> _Required work_
According to the patent excerpt below, what is another name for the field of source separation?

> _Document excerpt_
____________
|Publication number||US7327852 B2|
|Application number||US 10/557,754|
|Publication date||Feb 5, 2008|
|Filing date||Jan 31, 2005|
|Priority date||Feb 6, 2004|
|Also published as||DE102004005998B3, DE502005000226D1, EP1595427A1, EP1595427B1, US20070003074, WO2005076659A1|
|Publication number||10557754, 557754, PCT/2005/50386, PCT/EP/2005/050386, PCT/EP/2005/50386, PCT/EP/5/050386, PCT/EP/5/50386, PCT/EP2005/050386, PCT/EP2005/50386, PCT/EP2005050386, PCT/EP200550386, PCT/EP5/050386, PCT/EP5/50386, PCT/EP5050386, PCT/EP550386, US 7327852 B2, US 7327852B2, US-B2-7327852, US7327852 B2, US7327852B2|
|Original Assignee||Dietmar Ruwisch|
|Export Citation||BiBTeX, EndNote, RefMan|
|Patent Citations (7), Referenced by (32), Classifications (16), Legal Events (3)|
|External Links: USPTO, USPTO Assignment, Espacenet|
The present invention relates to a method and a device for separating acoustic signals.
The invention relates to the field of digital signal processing as a means of separating different acoustic signals from different spatial directions which are stereophonically picked up by two microphones at a known distance.
The field of source separation, also referred to as “beam forming” is gaining in importance due to the increase in mobile communication as well as automatic processing of human speech. In very many applications, one problem which arises is the fact that the desired speech signal (wanted signal) is detrimentally affected by various types of interference. Primary examples of this is interference caused by background noise, interference from other speakers and interference from loudspeaker emissions of music or speech. The various types of interference require different treatments, depending on their nature and depending on what is known about the wanted signal beforehand.
____________
> _Data for review_
Relaxed structures: P4/nmm BiOBr(001) on I-4 Cu2ZnSnS4(001)

4 cells of BiOBr(001) on 2 of Cu2ZnSnS4(001), with [010] along [110]; the film is strained by −2.8% and −2.8% in the plane and +4.3% along its normal. The learned potential PET-MAD placed the film on the substrate, for up to three pairs of terminations. DFT then relaxed up to 6 Å on each side of the interface, with the rest of the substrate held and the rest of the film rigid, and the same atoms of each slab alone.

The interface (24 Bi, 24 Br, 20 Cu, 24 O, 40 S, 10 Sn and 10 Zn atoms), relaxed in r2SCAN+rVV10:
152
Lattice="5.3958 5.3958 0 -5.3958 5.3958 0 0 0 64" pbc="T T F"
Cu 2.668 2.717 6.7
Zn 0.033 10.752 6.872
S -1.291 3.991 7.26
S 1.276 6.786 7.255
S 1.306 1.464 7.655
S -1.312 9.31 7.651
Sn -2.445 5.202 8.847
Sn 2.458 5.595 8.837
Cu -0.228 2.874 8.872
Cu 0.237 7.917 8.869
S -1.304 1.371 10.243
S 1.247 4.002 10.241
S -1.238 6.794 10.247
S 1.303 9.428 10.239
Zn -2.701 2.701 11.55
Zn 2.698 2.699 11.521
Cu 5.391 5.397 11.533
Cu 0.001 5.392 11.564
S -1.393 4.125 12.84
S 4.003 4.125 12.84
S -4.003 6.666 12.84
S 1.393 6.666 12.84
Sn 0 2.698 14.232
Cu -2.698 5.396 14.232
Cu 2.698 5.396 14.232
Sn 0 8.094 14.232
S -3.968 4.091 15.625
S 1.427 4.091 15.625
S -1.427 6.701 15.625
S 3.968 6.701 15.625
Zn 0 0 16.924
Cu -2.698 2.698 16.924
Cu 2.698 2.698 16.924
Zn 0 5.396 16.924
S 1.305 1.427 18.224
S -1.305 3.968 18.224
S 1.305 6.823 18.224
S -1.305 9.364 18.224
Cu 0 2.698 19.617
Sn -2.698 5.396 19.617
Sn 2.698 5.396 19.617
Cu 0 8.094 19.617
S -1.27 1.393 21.009
S 1.27 4.003 21.009
S -1.27 6.789 21.009
S 1.27 9.399 21.009
Cu 0 0 22.309
Zn -2.698 2.698 22.309
Zn 2.698 2.698 22.309
Cu 0 5.396 22.309
S -1.393 4.125 23.609
S 4.003 4.125 23.609
S -4.003 6.666 23.609
S 1.393 6.666 23.609
Sn 0 2.698 25.001
Cu -2.698 5.396 25.001
Cu 2.698 5.396 25.001
Sn 0 8.094 25.001
S -3.968 4.091 26.393
S 1.427 4.091 26.393
S -1.427 6.701 26.393
S 3.968 6.701 26.393
Zn 0 0 27.687
Cu -2.698 2.697 27.702
Cu 2.697 2.697 27.683
Zn -0.001 5.395 27.715
S 1.227 1.508 28.965
S -1.371 4.014 29.024
S 1.369 6.777 29.024
S -1.228 9.283 28.965
Sn 2.739 5.242 30.379
Sn -2.741 5.549 30.38
Cu -0.044 2.793 30.452
Cu 0.043 7.997 30.453
S -1.171 1.232 31.78
S 1.164 9.563 31.78
S 1.445 3.844 31.856
S -1.449 6.949 31.856
Cu -0.001 5.398 31.951
Zn 2.689 8.09 32.216
Br -1.373 4.015 34.48
Br 1.362 6.779 34.479
Br 1.335 1.351 34.555
Br -1.346 9.443 34.556
Bi 1.36 4.029 36.134
Bi 4.055 6.734 36.141
Bi -1.373 6.764 36.133
Bi 1.329 9.456 36.141
O 0.001 2.701 37.418
O 2.693 2.699 37.417
O -2.702 5.405 37.42
O -0.006 5.397 37.401
O 2.69 5.389 37.42
O 5.389 5.397 37.44
O -0.015 8.094 37.418
O 2.693 8.095 37.421
Bi 1.342 1.349 38.714
Bi -1.353 4.052 38.688
Bi 4.041 4.05 38.714
Bi 1.341 6.743 38.687
Br 1.342 4.048 40.318
Br -1.356 6.746 40.318
Br 4.04 6.746 40.318
Br 1.342 9.444 40.318
Br 1.34 1.352 43.01
Br -1.358 4.05 43.01
Br 4.038 4.05 43.01
Br 1.34 6.748 43.01
Bi 1.339 4.051 44.624
Bi -1.359 6.748 44.624
Bi 4.037 6.749 44.624
Bi 1.339 9.446 44.624
O -0.01 2.701 45.914
O 2.689 2.7 45.914
O -2.708 5.399 45.914
O -0.009 5.398 45.914
O 2.687 5.399 45.914
O 5.386 5.398 45.914
O -0.011 8.096 45.914
O 2.689 8.096 45.914
Bi 1.343 1.354 47.203
Bi -1.354 4.051 47.203
Bi 4.041 4.051 47.203
Bi 1.343 6.749 47.203
Br 1.342 4.048 48.819
Br -1.356 6.746 48.819
Br 4.04 6.746 48.819
Br 1.342 9.444 48.819
Br 1.34 1.352 51.51
Br -1.358 4.05 51.51
Br 4.038 4.05 51.51
Br 1.34 6.748 51.51
Bi 1.339 4.053 53.116
Bi -1.359 6.751 53.116
Bi 4.036 6.751 53.116
Bi 1.339 9.449 53.116
O -0.011 2.702 54.402
O 2.688 2.702 54.402
O -2.709 5.4 54.402
O -0.01 5.4 54.402
O 2.687 5.4 54.402
O 5.386 5.4 54.402
O -0.011 8.098 54.402
O 2.688 8.098 54.402
Bi 1.34 1.354 55.686
Bi -1.357 4.052 55.686
Bi 4.038 4.052 55.686
Bi 1.34 6.75 55.686
Br 1.341 4.05 57.328
Br -1.357 6.748 57.328
Br 4.039 6.748 57.328
Br 1.341 9.446 57.328

The strained slab of P4/nmm BiOBr(001) alone (24 Bi, 24 Br and 24 O atoms), relaxed in r2SCAN+rVV10:
72
Lattice="5.3958 5.3958 0 -5.3958 5.3958 0 0 0 35.84" pbc="T T F"
Br 1.339 1.348 6.505
Br -1.359 4.046 6.505
Br 4.037 4.046 6.505
Br 1.339 6.744 6.505
Bi 1.34 4.046 8.145
Bi -1.358 6.744 8.145
Bi 4.038 6.744 8.145
Bi 1.34 9.442 8.145
O -0.009 2.697 9.426
O 2.689 2.697 9.425
O -2.707 5.395 9.426
O -0.009 5.395 9.425
O 2.689 5.395 9.426
O 5.386 5.395 9.425
O -0.009 8.093 9.426
O 2.689 8.093 9.425
Bi 1.34 1.348 10.707
Bi -1.358 4.046 10.707
Bi 4.038 4.046 10.707
Bi 1.34 6.744 10.707
Br 1.34 4.045 12.324
Br -1.358 6.743 12.324
Br 4.038 6.743 12.324
Br 1.34 9.441 12.324
Br 1.338 1.349 15.016
Br -1.36 4.047 15.016
Br 4.036 4.047 15.016
Br 1.338 6.745 15.016
Bi 1.337 4.048 16.631
Bi -1.361 6.745 16.631
Bi 4.034 6.745 16.631
Bi 1.337 9.443 16.631
O -0.013 2.697 17.92
O 2.686 2.697 17.92
O -2.711 5.395 17.92
O -0.012 5.395 17.92
O 2.685 5.395 17.92
O 5.384 5.395 17.92
O -0.013 8.093 17.92
O 2.686 8.093 17.92
Bi 1.341 1.35 19.209
Bi -1.357 4.048 19.209
Bi 4.039 4.048 19.209
Bi 1.341 6.746 19.209
Br 1.34 4.045 20.825
Br -1.358 6.743 20.825
Br 4.038 6.743 20.825
Br 1.34 9.441 20.825
Br 1.338 1.349 23.516
Br -1.36 4.047 23.516
Br 4.036 4.047 23.516
Br 1.338 6.745 23.516
Bi 1.336 4.05 25.122
Bi -1.362 6.748 25.122
Bi 4.034 6.748 25.122
Bi 1.336 9.446 25.122
O -0.013 2.699 26.408
O 2.685 2.699 26.409
O -2.711 5.397 26.408
O -0.012 5.397 26.409
O 2.685 5.397 26.408
O 5.383 5.397 26.409
O -0.013 8.095 26.408
O 2.685 8.095 26.409
Bi 1.338 1.351 27.692
Bi -1.36 4.049 27.692
Bi 4.036 4.049 27.692
Bi 1.338 6.747 27.692
Br 1.339 4.047 29.334
Br -1.359 6.745 29.334
Br 4.037 6.745 29.334
Br 1.339 9.443 29.334

The interface (24 Bi, 24 Br, 20 Cu, 24 O, 40 S, 10 Sn and 10 Zn atoms), relaxed in r2SCAN+rVV10:
152
Lattice="5.3958 5.3958 0 -5.3958 5.3958 0 0 0 64.8" pbc="T T F"
Sn -2.011 4.812 6.515
Cu -0.123 2.827 7.434
S 1.45 4.235 7.633
S 3.944 6.588 7.634
S -4.053 4.078 7.735
S -1.204 6.821 7.716
Zn 2.673 2.724 8.805
Cu 0.039 0.102 8.905
Zn 2.616 7.963 8.89
Cu -0.026 5.345 8.967
S -1.45 4.073 10.32
S 4.023 4.155 10.25
S 1.371 6.588 10.34
S -3.949 6.685 10.305
Sn 0.007 2.693 11.647
Sn -0.009 8.102 11.631
Cu -2.689 5.389 11.689
Cu 2.738 5.356 11.683
S -3.968 4.091 13.081
S 1.427 4.091 13.081
S -1.427 6.701 13.081
S 3.968 6.701 13.081
Zn 0 0 14.381
Cu -2.698 2.698 14.381
Cu 2.698 2.698 14.381
Zn 0 5.396 14.381
S 1.305 1.427 15.681
S -1.305 3.968 15.681
S 1.305 6.823 15.681
S -1.305 9.364 15.681
Cu 0 2.698 17.073
Sn -2.698 5.396 17.073
Sn 2.698 5.396 17.073
Cu 0 8.094 17.073
S -1.27 1.393 18.465
S 1.27 4.003 18.465
S -1.27 6.789 18.465
S 1.27 9.399 18.465
Cu 0 0 19.765
Zn -2.698 2.698 19.765
Zn 2.698 2.698 19.765
Cu 0 5.396 19.765
S -1.393 4.125 21.065
S 4.003 4.125 21.065
S -4.003 6.666 21.065
S 1.393 6.666 21.065
Sn 0 2.698 22.457
Cu -2.698 5.396 22.457
Cu 2.698 5.396 22.457
Sn 0 8.094 22.457
S -3.968 4.091 23.85
S 1.427 4.091 23.85
S -1.427 6.701 23.85
S 3.968 6.701 23.85
Zn 0 0 25.15
Cu -2.698 2.698 25.15
Cu 2.698 2.698 25.15
Zn 0 5.396 25.15
S 1.305 1.427 26.45
S -1.305 3.968 26.45
S 1.305 6.823 26.45
S -1.305 9.364 26.45
Cu 0.001 2.698 27.735
Sn 2.693 5.394 27.809
Sn -2.697 5.399 27.932
Cu 0.006 8.103 27.877
S -1.241 1.419 29.1
S 1.215 4.002 29.099
S -1.229 6.843 29.342
S 1.202 9.39 29.362
Zn 2.667 2.85 30.511
Zn 2.69 7.93 30.489
Cu 0.069 5.335 30.618
Cu 5.257 5.424 30.578
S 1.091 1.666 31.814
S -1.49 4.048 31.791
S 3.49 4.659 31.829
S 1.909 6.131 31.825
Cu -2.789 5.659 32.223
Sn 0.61 3.814 33.15
Br 0.107 1.724 35.609
Br -2.575 4.485 35.565
Br 0.126 7.181 35.561
Br 2.898 4.491 35.653
Bi 0.126 4.494 37.227
Bi -2.56 7.178 37.234
Bi 2.816 7.189 37.232
Bi 0.126 9.871 37.227
O -1.219 3.143 38.5
O 1.475 3.137 38.501
O -3.913 5.838 38.514
O -1.216 5.83 38.501
O 1.47 5.833 38.504
O 4.175 5.837 38.51
O -1.221 8.521 38.517
O 1.48 8.524 38.525
Bi 0.129 1.789 39.784
Bi -2.572 4.485 39.794
Bi 2.824 4.485 39.786
Bi 0.129 7.183 39.803
Br 0.129 4.485 41.408
Br -2.569 7.182 41.408
Br 2.826 7.182 41.408
Br 0.128 9.88 41.408
Br 0.127 1.788 44.099
Br -2.571 4.486 44.099
Br 2.824 4.486 44.099
Br 0.127 7.184 44.099
Bi 0.125 4.487 45.714
Bi -2.572 7.185 45.714
Bi 2.823 7.185 45.714
Bi 0.125 9.883 45.714
O -1.224 3.137 47.003
O 1.475 3.137 47.004
O -3.922 5.835 47.003
O -1.223 5.835 47.004
O 1.474 5.835 47.003
O 4.173 5.835 47.004
O -1.224 8.533 47.003
O 1.475 8.532 47.004
Bi 0.13 1.79 48.293
Bi -2.568 4.488 48.293
Bi 2.828 4.488 48.293
Bi 0.13 7.186 48.293
Br 0.129 4.485 49.908
Br -2.569 7.182 49.908
Br 2.826 7.182 49.908
Br 0.128 9.88 49.908
Br 0.127 1.788 52.6
Br -2.571 4.486 52.6
Br 2.824 4.486 52.6
Br 0.127 7.184 52.6
Bi 0.125 4.489 54.206
Bi -2.573 7.187 54.206
Bi 2.823 7.187 54.206
Bi 0.125 9.885 54.206
O -1.224 3.138 55.492
O 1.474 3.139 55.492
O -3.922 5.836 55.492
O -1.224 5.836 55.492
O 1.473 5.836 55.492
O 4.172 5.836 55.492
O -1.224 8.534 55.492
O 1.474 8.534 55.492
Bi 0.127 1.79 56.775
Bi -2.571 4.488 56.775
Bi 2.825 4.488 56.775
Bi 0.127 7.186 56.775
Br 0.128 4.486 58.417
Br -2.57 7.184 58.417
Br 2.825 7.184 58.417
Br 0.127 9.882 58.417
____________
> _Response to this task_
Source separation is also referred to as "beam forming."